→ Exercise brief
After the line containing "[PBEsol] CsAlS2 (space", write nothing more; before it, reproduce every line of the material below exactly, starting with the first.

=== Section Start ===

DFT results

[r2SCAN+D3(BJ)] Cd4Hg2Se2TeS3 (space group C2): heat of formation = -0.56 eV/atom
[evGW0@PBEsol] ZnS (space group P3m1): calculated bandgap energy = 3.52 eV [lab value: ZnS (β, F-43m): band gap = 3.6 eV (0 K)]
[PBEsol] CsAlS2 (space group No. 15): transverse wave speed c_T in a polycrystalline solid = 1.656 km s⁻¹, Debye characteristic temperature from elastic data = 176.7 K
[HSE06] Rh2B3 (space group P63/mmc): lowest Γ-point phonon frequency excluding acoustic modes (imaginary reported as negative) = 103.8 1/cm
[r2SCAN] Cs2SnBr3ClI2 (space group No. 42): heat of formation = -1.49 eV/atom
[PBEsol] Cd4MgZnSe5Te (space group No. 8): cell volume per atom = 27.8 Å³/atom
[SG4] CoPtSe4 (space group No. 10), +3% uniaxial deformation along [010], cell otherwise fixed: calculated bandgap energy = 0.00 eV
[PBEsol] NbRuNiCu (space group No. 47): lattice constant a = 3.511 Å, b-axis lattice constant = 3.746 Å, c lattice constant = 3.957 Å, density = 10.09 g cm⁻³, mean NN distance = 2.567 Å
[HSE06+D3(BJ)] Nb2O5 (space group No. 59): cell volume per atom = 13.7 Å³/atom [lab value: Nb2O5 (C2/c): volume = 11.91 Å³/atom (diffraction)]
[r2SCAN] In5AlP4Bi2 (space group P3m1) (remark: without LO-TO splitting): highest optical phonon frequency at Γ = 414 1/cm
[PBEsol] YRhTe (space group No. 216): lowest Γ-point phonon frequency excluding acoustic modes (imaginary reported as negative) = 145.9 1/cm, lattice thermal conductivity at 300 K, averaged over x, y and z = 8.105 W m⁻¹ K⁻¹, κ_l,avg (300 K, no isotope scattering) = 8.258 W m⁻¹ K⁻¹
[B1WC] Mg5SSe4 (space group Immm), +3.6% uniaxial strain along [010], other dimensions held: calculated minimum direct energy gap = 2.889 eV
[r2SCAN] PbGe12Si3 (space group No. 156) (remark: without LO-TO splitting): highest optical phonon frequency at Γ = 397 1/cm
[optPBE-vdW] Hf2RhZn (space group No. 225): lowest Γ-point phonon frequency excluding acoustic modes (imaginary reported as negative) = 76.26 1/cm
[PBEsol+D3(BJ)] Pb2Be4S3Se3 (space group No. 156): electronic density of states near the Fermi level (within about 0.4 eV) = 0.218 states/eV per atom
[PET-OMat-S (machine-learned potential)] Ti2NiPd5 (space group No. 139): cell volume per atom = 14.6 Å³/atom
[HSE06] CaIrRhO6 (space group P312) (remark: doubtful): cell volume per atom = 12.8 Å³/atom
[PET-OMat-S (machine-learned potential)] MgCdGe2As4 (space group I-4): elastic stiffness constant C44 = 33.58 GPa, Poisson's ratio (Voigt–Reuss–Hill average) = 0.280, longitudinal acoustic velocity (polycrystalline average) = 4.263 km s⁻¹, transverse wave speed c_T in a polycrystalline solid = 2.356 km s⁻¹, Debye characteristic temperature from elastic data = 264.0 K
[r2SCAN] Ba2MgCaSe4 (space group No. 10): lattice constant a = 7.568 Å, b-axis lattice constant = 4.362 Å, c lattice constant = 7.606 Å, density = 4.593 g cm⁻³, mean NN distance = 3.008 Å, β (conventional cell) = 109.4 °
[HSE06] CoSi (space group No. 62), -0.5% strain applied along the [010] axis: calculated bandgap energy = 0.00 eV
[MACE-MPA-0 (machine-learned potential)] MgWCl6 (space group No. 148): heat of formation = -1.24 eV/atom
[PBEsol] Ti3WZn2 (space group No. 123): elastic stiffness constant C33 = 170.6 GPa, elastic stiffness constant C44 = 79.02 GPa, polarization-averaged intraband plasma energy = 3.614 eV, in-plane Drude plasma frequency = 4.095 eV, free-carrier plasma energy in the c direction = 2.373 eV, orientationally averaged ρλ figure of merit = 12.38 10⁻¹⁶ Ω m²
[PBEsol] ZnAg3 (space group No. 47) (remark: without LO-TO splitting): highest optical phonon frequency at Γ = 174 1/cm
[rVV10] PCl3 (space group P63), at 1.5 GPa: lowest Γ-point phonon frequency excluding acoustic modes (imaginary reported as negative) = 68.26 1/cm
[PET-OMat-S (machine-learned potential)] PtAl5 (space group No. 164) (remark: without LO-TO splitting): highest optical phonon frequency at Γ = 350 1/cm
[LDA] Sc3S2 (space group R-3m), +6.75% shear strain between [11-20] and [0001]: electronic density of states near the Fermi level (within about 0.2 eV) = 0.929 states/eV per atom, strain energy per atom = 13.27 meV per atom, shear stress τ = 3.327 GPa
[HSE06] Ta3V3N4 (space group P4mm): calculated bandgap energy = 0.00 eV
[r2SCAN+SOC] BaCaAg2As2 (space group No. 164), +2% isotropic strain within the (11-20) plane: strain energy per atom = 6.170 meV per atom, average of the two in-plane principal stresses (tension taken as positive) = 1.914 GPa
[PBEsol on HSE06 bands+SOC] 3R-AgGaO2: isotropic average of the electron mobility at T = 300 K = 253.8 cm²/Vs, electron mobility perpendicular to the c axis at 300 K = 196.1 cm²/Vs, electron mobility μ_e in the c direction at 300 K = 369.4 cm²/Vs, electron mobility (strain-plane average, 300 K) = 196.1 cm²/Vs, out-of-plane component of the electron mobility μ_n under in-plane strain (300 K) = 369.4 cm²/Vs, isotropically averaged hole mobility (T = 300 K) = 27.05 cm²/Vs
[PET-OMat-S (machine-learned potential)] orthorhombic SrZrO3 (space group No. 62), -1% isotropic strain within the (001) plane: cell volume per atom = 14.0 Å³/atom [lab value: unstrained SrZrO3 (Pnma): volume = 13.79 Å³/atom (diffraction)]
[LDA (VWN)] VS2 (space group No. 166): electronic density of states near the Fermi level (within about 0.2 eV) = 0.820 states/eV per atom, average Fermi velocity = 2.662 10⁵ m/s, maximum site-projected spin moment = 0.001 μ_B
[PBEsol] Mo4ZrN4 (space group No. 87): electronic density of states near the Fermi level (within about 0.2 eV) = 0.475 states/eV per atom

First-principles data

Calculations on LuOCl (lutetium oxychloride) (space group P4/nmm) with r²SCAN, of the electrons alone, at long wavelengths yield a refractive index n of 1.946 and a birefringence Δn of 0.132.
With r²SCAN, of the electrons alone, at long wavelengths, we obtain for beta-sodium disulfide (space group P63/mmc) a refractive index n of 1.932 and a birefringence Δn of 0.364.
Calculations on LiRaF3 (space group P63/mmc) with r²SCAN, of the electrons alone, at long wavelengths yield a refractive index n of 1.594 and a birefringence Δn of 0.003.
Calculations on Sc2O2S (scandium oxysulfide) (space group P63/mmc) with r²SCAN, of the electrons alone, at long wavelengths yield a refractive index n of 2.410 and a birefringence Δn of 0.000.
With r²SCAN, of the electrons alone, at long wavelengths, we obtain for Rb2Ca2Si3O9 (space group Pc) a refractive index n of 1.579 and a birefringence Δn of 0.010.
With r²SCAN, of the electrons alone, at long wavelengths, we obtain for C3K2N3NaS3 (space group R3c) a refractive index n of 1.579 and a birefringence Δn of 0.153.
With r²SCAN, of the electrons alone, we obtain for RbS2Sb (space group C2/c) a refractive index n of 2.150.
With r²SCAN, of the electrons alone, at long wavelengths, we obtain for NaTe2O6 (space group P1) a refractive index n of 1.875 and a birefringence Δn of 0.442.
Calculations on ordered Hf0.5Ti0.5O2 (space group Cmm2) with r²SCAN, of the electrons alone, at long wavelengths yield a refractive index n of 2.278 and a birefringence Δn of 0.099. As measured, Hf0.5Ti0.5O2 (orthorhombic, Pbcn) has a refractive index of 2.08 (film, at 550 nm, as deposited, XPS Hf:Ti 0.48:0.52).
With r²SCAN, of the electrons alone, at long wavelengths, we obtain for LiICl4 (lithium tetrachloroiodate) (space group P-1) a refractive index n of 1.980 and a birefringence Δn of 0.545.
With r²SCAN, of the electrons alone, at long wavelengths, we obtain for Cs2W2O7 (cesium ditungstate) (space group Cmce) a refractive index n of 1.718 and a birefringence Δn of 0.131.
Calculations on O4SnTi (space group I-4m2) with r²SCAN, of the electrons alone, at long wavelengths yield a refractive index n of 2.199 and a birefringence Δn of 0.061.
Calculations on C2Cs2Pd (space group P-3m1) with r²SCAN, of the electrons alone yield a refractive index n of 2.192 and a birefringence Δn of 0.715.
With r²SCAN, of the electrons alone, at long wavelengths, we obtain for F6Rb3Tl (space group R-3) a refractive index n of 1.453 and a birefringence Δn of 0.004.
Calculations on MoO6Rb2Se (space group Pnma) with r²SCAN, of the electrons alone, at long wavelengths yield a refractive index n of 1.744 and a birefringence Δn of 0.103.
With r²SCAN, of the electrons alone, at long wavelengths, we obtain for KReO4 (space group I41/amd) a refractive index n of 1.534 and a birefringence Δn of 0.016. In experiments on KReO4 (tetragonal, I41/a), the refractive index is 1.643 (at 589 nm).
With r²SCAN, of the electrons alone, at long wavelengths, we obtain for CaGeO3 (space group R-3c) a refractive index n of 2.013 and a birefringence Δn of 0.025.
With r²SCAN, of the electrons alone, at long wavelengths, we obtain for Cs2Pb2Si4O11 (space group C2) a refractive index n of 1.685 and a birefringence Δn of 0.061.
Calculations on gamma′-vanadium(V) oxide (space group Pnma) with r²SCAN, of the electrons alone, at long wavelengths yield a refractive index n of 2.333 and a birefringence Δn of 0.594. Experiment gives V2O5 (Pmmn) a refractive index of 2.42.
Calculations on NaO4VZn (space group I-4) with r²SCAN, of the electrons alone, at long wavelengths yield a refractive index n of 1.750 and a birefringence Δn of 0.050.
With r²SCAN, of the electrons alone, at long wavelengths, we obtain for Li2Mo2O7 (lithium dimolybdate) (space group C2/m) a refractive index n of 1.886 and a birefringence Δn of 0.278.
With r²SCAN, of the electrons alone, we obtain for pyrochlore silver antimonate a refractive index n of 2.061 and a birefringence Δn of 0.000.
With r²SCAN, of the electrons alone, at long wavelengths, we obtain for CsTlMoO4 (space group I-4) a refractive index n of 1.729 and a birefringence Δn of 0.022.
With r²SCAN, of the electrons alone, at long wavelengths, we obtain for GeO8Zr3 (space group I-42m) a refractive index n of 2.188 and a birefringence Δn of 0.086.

=== Section End ===

→ Expected answer
DFT results

[r2SCAN+D3(BJ)] Cd4Hg2Se2TeS3 (space group C2): heat of formation = -0.56 eV/atom
[evGW0@PBEsol] ZnS (space group P3m1): calculated bandgap energy = 3.52 eV [lab value: ZnS (β, F-43m): band gap = 3.6 eV (0 K)]
[PBEsol] CsAlS2 (space group No. 15): transverse wave speed c_T in a polycrystalline solid = 1.656 km s⁻¹, Debye characteristic temperature from elastic data = 176.7 K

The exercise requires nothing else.